Brief –
Use the page text on Denmark to answer these:
(a) What system of government does it list?
(b) Which country bounds Denmark to the south?
(c) What percentage of the land is forested?

OFFICIAL NAME: Kingdom of Denmark
SYSTEM OF GOVERNMENT: Constitutional Monarchy
AREA: 43,076 Sq Km (16,632 Sq Mi)
ESTIMATED 2000 POPULATION 5,212,500
LOCATION & GEOGRAPHY: Denmark is located in North Europe
and consists of the greater part of the Jutland Peninsula
as well as a number of islands in the Atlantic Ocean, Baltic
Sea and North Sea such as Greenland and the Faroe Islands.
It is bound by Skagerrak to the north, Kattegat and Baltic
Sea to the east, the North Sea to the west and Germany to
the south. Denmark is a low lying country characterized
by a mixture of glacial moraine deposits of clay, sand,
gravel and limestone which form undulating plains with rolling
hills that are interspersed with lakes. The coastline is
indented with many lagoons and fjords. Major Cities (pop.
est.); Copenhagen 1,342,700, Arhus 204,100, Odense 140,900,
Alborg 115,000 (1992). Land Use; forested 10%, pastures
5%, agricultural-cultivated 60%, other 25% (1993).

Data listing –
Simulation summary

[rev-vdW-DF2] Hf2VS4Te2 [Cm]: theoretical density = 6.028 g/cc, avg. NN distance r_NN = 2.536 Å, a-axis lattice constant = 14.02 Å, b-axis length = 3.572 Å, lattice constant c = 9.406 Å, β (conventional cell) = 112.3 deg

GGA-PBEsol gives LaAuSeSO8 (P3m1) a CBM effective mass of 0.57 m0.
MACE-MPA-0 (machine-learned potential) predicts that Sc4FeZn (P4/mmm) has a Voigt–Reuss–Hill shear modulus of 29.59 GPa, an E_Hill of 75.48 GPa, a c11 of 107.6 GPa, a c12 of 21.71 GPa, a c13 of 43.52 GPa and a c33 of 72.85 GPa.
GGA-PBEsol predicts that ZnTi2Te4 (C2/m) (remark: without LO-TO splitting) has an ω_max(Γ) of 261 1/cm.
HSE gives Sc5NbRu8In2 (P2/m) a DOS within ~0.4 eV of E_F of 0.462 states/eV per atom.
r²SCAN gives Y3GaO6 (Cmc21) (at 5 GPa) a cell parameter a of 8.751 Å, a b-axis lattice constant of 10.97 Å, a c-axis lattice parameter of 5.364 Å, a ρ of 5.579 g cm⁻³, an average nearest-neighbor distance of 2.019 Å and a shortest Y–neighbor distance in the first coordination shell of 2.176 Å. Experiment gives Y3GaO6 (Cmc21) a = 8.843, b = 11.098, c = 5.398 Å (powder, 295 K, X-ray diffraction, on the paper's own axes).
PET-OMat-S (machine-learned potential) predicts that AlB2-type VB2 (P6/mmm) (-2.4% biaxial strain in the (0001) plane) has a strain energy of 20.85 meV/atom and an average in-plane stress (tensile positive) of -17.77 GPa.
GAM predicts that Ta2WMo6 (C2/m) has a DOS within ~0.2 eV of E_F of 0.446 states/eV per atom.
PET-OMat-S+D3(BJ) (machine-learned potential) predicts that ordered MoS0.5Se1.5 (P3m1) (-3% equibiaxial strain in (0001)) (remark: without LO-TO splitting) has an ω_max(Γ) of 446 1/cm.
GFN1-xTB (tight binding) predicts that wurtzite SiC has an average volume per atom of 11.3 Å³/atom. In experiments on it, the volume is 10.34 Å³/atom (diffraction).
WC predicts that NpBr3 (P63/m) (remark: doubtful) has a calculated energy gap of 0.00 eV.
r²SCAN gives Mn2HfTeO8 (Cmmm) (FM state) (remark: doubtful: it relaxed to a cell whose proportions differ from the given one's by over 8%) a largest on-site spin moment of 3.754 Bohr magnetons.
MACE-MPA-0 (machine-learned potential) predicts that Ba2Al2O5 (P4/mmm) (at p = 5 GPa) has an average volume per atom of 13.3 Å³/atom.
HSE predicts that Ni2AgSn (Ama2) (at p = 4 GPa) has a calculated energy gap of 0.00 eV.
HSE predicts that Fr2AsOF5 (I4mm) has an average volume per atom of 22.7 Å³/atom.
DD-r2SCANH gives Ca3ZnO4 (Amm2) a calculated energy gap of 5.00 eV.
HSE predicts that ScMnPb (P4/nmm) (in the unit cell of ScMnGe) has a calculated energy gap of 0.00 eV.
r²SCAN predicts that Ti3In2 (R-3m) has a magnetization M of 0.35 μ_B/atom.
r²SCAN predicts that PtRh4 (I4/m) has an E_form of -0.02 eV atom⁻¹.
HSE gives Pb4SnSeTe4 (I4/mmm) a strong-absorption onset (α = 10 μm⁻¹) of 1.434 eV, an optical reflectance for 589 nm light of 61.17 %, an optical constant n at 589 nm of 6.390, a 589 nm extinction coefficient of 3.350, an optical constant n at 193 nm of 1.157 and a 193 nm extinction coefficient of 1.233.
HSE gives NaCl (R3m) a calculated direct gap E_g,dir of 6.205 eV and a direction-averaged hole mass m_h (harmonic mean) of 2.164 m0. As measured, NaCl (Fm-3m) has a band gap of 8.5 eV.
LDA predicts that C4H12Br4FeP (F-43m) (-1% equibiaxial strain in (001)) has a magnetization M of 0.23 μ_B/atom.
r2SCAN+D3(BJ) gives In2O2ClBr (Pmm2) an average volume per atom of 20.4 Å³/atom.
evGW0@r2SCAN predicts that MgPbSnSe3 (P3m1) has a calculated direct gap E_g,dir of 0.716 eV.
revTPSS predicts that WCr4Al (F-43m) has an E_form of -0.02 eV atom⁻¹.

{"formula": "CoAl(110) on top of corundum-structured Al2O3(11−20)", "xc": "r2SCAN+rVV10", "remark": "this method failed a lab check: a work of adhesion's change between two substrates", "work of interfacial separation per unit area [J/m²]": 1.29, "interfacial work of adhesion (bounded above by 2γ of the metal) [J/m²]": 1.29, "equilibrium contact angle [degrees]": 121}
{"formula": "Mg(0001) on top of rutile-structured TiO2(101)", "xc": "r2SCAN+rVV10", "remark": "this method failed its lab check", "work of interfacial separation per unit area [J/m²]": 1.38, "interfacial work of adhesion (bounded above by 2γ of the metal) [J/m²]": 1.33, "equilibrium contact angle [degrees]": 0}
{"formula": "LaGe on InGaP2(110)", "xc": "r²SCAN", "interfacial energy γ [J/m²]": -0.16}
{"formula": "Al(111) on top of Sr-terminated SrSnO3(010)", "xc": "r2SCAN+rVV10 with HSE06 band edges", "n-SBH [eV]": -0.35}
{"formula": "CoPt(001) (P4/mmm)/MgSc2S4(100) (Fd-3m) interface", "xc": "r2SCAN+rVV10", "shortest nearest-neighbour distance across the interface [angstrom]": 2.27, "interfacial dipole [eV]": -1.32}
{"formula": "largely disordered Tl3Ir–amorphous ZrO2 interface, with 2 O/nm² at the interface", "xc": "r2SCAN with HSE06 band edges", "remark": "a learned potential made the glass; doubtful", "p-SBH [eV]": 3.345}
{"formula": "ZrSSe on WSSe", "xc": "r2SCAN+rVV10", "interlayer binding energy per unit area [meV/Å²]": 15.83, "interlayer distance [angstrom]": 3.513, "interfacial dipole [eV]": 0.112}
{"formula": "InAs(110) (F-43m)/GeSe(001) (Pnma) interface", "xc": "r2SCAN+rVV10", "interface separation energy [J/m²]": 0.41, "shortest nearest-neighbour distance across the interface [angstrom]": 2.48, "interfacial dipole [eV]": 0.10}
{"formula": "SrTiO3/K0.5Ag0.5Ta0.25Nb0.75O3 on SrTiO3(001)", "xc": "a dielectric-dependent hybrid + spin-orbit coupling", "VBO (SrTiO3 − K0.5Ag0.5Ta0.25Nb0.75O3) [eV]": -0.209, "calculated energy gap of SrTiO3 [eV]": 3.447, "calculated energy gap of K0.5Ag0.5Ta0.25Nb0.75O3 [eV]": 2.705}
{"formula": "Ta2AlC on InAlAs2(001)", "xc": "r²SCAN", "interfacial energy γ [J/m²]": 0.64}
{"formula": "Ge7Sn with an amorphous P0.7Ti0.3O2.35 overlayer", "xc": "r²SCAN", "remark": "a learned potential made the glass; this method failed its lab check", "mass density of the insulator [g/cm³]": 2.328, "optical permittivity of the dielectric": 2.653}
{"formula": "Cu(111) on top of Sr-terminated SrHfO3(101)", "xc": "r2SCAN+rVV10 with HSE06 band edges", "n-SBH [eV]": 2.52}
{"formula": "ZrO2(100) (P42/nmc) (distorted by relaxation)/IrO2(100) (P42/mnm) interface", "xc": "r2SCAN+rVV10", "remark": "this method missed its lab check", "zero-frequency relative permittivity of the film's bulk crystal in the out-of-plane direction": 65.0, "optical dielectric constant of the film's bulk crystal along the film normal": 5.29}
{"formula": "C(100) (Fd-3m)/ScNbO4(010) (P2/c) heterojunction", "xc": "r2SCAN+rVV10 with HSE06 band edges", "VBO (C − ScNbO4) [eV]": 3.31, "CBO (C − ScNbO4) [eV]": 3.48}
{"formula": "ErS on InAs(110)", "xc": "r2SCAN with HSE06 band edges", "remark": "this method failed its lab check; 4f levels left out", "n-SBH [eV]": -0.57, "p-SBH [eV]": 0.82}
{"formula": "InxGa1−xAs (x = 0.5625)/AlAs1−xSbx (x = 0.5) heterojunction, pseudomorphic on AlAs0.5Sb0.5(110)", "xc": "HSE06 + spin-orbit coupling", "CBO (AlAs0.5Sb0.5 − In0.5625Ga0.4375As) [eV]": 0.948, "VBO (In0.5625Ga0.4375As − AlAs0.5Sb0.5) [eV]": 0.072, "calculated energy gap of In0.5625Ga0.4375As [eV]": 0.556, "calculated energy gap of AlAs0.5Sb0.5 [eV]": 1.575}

Written response –
(a) Constitutional Monarchy
(b) Germany
(c) 10%